Building surveillance systems in smart cities face significant challenges in ensuring security, detecting anomalies, and processing large volumes of real-time data. This paper proposes an enhanced surveillance system that integrates lightweight deep learning models with blockchain technology to improve authentication and authorization. The system processes real-time data from surveillance cameras, using a dataset of 46,297 samples divided into training, validation, and testing subsets. It operates in two main stages. In the authentication stage, images from surveillance footage are processed by three lightweight CNN models to predict class values, which are then hashed using the SHA-256 algorithm. These hashes are structured into a Merkle tree and stored in a blockchain network.
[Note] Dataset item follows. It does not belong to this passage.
r2SCAN+rVV10 predicts that trigonal ordered NbW₀.₅Mo₀.₅Se₄ (space group P3m1) has a density of states within about 0.4 eV of the Fermi energy of 0.379 states/eV per atom. HSE06+D3(BJ) predicts that the neutral tellurium vacancy (V_Te) in monoclinic Cu₂Te (space group C2/m) (supercell of 24 atoms) has a density of states within about 0.4 eV of the Fermi energy of 0.196 states/eV per atom. optB86b-vdW predicts that tetragonal NbFePd₁₄ (space group P4/mmm) has a density of states within about 0.4 eV of the Fermi energy of 1.084 states/eV per atom, a spin polarisation in the vicinity of the Fermi level of -10.63 % and a largest single-site spin moment (m_max) of 3.229 Bohr magnetons. DFT-PBEsol gives Co substituting for Pd (next to 8 Pd, 2 Pt and 2 Rh) in RhPtPd6 (space group P4/mmm) (1 in 24) a density of states within about 0.4 eV of the Fermi energy of 1.572 states/eV per atom, a spin polarisation in the vicinity of the Fermi level of -8.09 % and a largest single-site spin moment (m_max) of 2.202 Bohr magnetons. DFT-PBEsol gives a lithium-on-magnesium substitution (Li_Mg) (next to 2 Ir, 5 La, 4 Mg and 1 Rh) in orthorhombic Mg₄La₂IrRh (space group Amm2) (1 out of 12) a density of states within about 0.4 eV of the Fermi energy of 0.645 states/eV per atom. rev-vdW-DF2 gives neutral antisite tin on the niobium sublattice (Sn_Nb) (site 1 of 2) in monoclinic SnHfNb₂S₈ (space group P2/m) (supercell of 24 atoms) a density of states within about 0.4 eV of the Fermi energy of 0.380 states/eV per atom. DFT (LDA) gives monoclinic BaCaPdAg (space group C2) a density of states within about 0.4 eV of the Fermi energy of 0.502 states/eV per atom. rMS-RPBEl gives orthorhombic Lu₂Pt (space group Pnma) a density of states within about 0.4 eV of the Fermi energy of 0.835 states/eV per atom. DFT-PBEsol predicts that Zn substituting for Co in RhCo8S8 (space group I4/mmm) (1 in 16) has a density of states within about 0.4 eV of the Fermi energy of 0.450 states/eV per atom. SCAN predicts that rhombohedral ordered Ge₀.₁₂₅Si₀.₈₇₅ (space group R3̄m) has a density of states within about 0.4 eV of the Fermi energy of 0.440 states/eV per atom. DFT-r2SCAN gives a silicon-on-aluminum substitution (Si_Al) (next to 6 Cu) in monoclinic TiCu₇Al₅ (space group C2) (1 out of 10) a density of states within about 0.4 eV of the Fermi energy of 0.332 states/eV per atom. DFT (LDA) gives trigonal Zr₃MoAl₂N₂ (space group P3m1) a density of states within about 0.4 eV of the Fermi energy of 0.446 states/eV per atom. DFT-HSE06 gives a scandium-on-hafnium substitution (Sc_Hf) in tetragonal HfAsP (space group P4/nmm) (1 out of 8) a density of states within about 0.4 eV of the Fermi energy of 0.275 states/eV per atom. DFT-PBEsol predicts that SnSi3 (space group P3m1) has a density of states within about 0.4 eV of the Fermi energy of 0.111 states/eV per atom. DFT-PBEsol gives a lithium-on-zinc substitution (Li_Zn) (site 1 of 4) in orthorhombic IrCuZn₆ (space group Pmm2) (1 out of 24) a density of states within about 0.4 eV of the Fermi energy of 0.302 states/eV per atom. DFT-r2SCAN gives the neutral nitrogen self-interstitial (Nᵢ) in orthorhombic Ba₅TaN₄F₂ (space group Amm2) (supercell of 36 atoms) a density of states within about 0.4 eV of the Fermi energy of 0.000 states/eV per atom.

In the authorization stage, the system verifies whether a user has blockchain-registered access to surveillance data for a specific time period. If authorized, the system retrieves data from all cameras and uses a SoftMax function to classify activity as normal or abnormal. Among the CNN models tested, DenseNet201 showed superior performance with high accuracy and low loss in training and validation. In testing, DenseNet201 achieved the best results with a precision of 0.951, recall of 0.946, F1 score of 0.948, and overall accuracy of 0.936. These findings highlight the model’s effectiveness in identifying abnormal behavior and the potential of integrating deep learning with blockchain to secure and manage smart building surveillance systems.